The Poet as a Witness

1042

By Soibam Haripriya

Let me stretch out my hands
Beloved friends
Welcome me in your midst
So unquenched that I am
Unable to voice in words
I desire to tear open my chest
and show the bland empty smile within
I desire a voice of that laughter
be struck by shrapnel of bombs
for the aftermath cheap tears
to reduce all filth to cinders
Let every face be radiant
with the hope of a new era!
This one weak step
Wants to leave a hundred footprints
And become chants of courage
Come, open your door
For born with lips
For endowed with thoughts
How can I leave
without protesting?

The Untitled Poem, (translated from Irom Sharmila’s Maming Thondaba Seireng, Translation mine)

The idea of poetry is not an unchanging one. Poetry is further enriched by a contestation of meanings. The above poem translated from Irom Sharmila’s Maming Thondaba Seireng reflects a certain resistance to the ‘times’. Thus suggesting a certain condition of the triangular nature of the existence of poetry — a triad consisting of the poet, the audience and reality/truth/environment/context as the third point as expounded by Staid in his book ‘The New Poetic’. The lines which connect and form this triangle need a deeper probe.. That poetry as witnessing a certain reality may either reveal a situation where both are almost coinciding at a point whereas the audience seems far removed from both. I am afraid that the poets and poetry that I wish to discuss today might all fall in the category of distorted triangles. The reality that the poets speak of seems far removed from the insulated politics of the metros. However, this reality is growing in various parts of the country. There is, therefore, a disjuncture in our interaction with the state in its most visual and ironically camouflaged form. In the disjuncture itself, there are many islands of disjuncture in spite of the interconnectedness of the infliction, there is a disconnect in the perception of the state. Thus, women and poetry for peace or women as peace brokers might as I see fall in the narrow limits of looking at women as tools towards a political end, the vision of which she does not form a part. Arambam Ongbi Memchoubi had written in her ‘Goddess of Lightning’ –

Even if your soul listens or not
Even if you agree or not
I am
The answer to your age old questions

The poem construes women as the Goddess of Lightning about to strike the rotten arms of men who preserves the old world. The Goddess burns the old and creates anew.

# Complete the following:
1 – For each statement, say whether it agrees with the text on the poet as a witness. Answer yes or no and quote the words that decide it.
(a) The idea of poetry always stays the same.
(b) The writer of the text translated the Untitled Poem.
(c) The Goddess leaves the old untouched.
2 – List every person mentioned by name in the text on the poet as a witness, including the name in the byline.

# Supplied material:

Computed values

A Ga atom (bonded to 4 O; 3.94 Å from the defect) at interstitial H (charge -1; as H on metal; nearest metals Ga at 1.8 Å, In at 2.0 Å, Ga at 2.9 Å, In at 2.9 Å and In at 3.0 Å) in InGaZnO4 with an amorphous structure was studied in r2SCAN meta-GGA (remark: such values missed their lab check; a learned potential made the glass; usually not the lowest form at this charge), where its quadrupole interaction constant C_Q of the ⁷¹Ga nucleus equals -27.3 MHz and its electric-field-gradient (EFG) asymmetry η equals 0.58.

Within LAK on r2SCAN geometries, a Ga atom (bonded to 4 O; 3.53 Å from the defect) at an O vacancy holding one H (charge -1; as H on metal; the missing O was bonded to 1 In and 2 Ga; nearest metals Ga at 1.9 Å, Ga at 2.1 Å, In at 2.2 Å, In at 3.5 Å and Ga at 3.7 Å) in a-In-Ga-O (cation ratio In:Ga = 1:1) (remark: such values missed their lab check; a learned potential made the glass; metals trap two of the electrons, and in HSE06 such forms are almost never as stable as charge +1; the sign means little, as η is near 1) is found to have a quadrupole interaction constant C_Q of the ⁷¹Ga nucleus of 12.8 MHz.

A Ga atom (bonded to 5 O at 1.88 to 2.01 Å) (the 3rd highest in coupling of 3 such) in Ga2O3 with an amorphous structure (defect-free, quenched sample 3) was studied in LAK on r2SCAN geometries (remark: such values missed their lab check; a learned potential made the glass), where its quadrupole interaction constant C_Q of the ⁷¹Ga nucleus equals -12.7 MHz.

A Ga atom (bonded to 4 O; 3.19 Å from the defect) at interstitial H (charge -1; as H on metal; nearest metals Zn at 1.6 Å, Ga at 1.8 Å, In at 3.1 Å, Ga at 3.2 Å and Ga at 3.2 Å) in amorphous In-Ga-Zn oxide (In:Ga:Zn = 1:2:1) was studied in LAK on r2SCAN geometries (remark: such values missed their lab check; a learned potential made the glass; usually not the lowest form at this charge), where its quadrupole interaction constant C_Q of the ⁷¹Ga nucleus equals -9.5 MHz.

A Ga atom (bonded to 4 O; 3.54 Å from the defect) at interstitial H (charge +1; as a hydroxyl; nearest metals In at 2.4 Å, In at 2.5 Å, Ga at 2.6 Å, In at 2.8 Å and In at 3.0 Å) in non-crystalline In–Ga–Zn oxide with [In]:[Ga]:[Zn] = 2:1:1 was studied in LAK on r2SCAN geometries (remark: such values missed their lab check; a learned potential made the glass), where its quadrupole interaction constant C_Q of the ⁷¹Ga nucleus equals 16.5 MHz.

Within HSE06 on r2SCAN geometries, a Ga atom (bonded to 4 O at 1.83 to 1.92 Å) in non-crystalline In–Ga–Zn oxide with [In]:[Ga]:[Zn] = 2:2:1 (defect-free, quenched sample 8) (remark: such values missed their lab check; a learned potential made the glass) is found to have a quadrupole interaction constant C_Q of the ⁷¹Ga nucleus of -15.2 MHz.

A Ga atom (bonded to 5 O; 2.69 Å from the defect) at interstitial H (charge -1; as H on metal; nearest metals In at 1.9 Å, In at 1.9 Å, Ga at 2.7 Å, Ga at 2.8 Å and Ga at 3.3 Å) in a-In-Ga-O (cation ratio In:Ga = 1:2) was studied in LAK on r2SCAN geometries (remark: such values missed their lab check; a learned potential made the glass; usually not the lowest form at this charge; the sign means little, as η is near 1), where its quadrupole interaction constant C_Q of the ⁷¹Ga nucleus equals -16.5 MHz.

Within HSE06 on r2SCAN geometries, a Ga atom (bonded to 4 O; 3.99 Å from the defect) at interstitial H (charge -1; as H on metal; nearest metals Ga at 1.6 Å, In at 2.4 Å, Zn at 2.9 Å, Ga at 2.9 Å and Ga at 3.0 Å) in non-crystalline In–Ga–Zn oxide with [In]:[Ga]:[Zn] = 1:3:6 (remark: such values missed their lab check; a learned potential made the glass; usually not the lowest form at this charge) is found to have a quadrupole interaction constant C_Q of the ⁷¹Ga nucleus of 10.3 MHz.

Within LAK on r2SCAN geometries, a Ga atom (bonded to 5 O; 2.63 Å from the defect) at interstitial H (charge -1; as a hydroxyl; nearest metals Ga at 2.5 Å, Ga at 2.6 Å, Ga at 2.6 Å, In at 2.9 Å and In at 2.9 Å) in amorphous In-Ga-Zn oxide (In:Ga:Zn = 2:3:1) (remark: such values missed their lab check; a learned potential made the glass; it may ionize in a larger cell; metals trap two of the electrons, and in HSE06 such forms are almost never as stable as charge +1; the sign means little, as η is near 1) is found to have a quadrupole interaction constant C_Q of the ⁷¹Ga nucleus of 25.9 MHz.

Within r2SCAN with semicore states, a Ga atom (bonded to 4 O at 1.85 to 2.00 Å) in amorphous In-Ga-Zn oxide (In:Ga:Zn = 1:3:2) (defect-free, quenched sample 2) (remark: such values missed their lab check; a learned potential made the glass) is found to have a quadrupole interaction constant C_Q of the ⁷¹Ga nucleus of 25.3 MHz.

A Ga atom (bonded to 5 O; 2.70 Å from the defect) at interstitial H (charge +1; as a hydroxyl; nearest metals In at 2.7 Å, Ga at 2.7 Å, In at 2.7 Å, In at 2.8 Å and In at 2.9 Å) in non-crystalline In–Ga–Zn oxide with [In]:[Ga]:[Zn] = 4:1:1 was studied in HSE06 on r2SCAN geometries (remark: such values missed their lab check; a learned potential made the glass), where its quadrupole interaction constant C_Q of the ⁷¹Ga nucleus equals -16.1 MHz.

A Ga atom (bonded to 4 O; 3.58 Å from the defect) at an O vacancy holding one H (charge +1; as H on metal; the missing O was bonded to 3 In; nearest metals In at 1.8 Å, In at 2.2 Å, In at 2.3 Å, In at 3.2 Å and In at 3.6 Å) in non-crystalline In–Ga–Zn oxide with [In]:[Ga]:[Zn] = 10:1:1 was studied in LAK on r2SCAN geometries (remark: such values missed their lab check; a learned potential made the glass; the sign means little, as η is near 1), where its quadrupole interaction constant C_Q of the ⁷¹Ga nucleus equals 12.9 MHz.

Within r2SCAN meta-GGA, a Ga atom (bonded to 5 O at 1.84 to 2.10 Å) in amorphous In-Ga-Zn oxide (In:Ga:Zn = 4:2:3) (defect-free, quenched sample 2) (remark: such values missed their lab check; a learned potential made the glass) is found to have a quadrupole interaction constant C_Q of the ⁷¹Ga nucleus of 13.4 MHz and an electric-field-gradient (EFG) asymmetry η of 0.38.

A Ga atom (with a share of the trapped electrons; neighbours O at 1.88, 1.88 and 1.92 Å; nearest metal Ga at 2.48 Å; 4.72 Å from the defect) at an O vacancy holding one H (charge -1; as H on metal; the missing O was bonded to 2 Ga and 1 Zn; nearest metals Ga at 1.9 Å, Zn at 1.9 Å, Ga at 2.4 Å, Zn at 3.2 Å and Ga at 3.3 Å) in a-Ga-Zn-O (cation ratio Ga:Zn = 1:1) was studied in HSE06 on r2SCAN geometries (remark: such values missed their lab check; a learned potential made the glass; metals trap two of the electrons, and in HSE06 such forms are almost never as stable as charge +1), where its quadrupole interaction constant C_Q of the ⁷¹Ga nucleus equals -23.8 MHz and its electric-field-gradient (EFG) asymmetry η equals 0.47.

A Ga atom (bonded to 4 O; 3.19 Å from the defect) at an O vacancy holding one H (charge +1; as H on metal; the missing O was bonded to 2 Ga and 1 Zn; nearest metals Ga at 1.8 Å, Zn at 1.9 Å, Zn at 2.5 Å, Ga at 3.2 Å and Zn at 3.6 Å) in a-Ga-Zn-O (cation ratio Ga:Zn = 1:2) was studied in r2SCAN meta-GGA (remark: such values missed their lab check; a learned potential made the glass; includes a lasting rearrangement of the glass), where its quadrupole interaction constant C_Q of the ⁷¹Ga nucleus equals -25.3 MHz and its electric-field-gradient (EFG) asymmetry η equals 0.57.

# Task results:
1 –
(a) No: "The idea of poetry is not an unchanging one."
(b) Yes: "Translation mine"
(c) No: "The Goddess burns the old and creates anew."

2 –
- Soibam Haripriya
- Irom Sharmila
- Staid
- Arambam Ongbi Memchoubi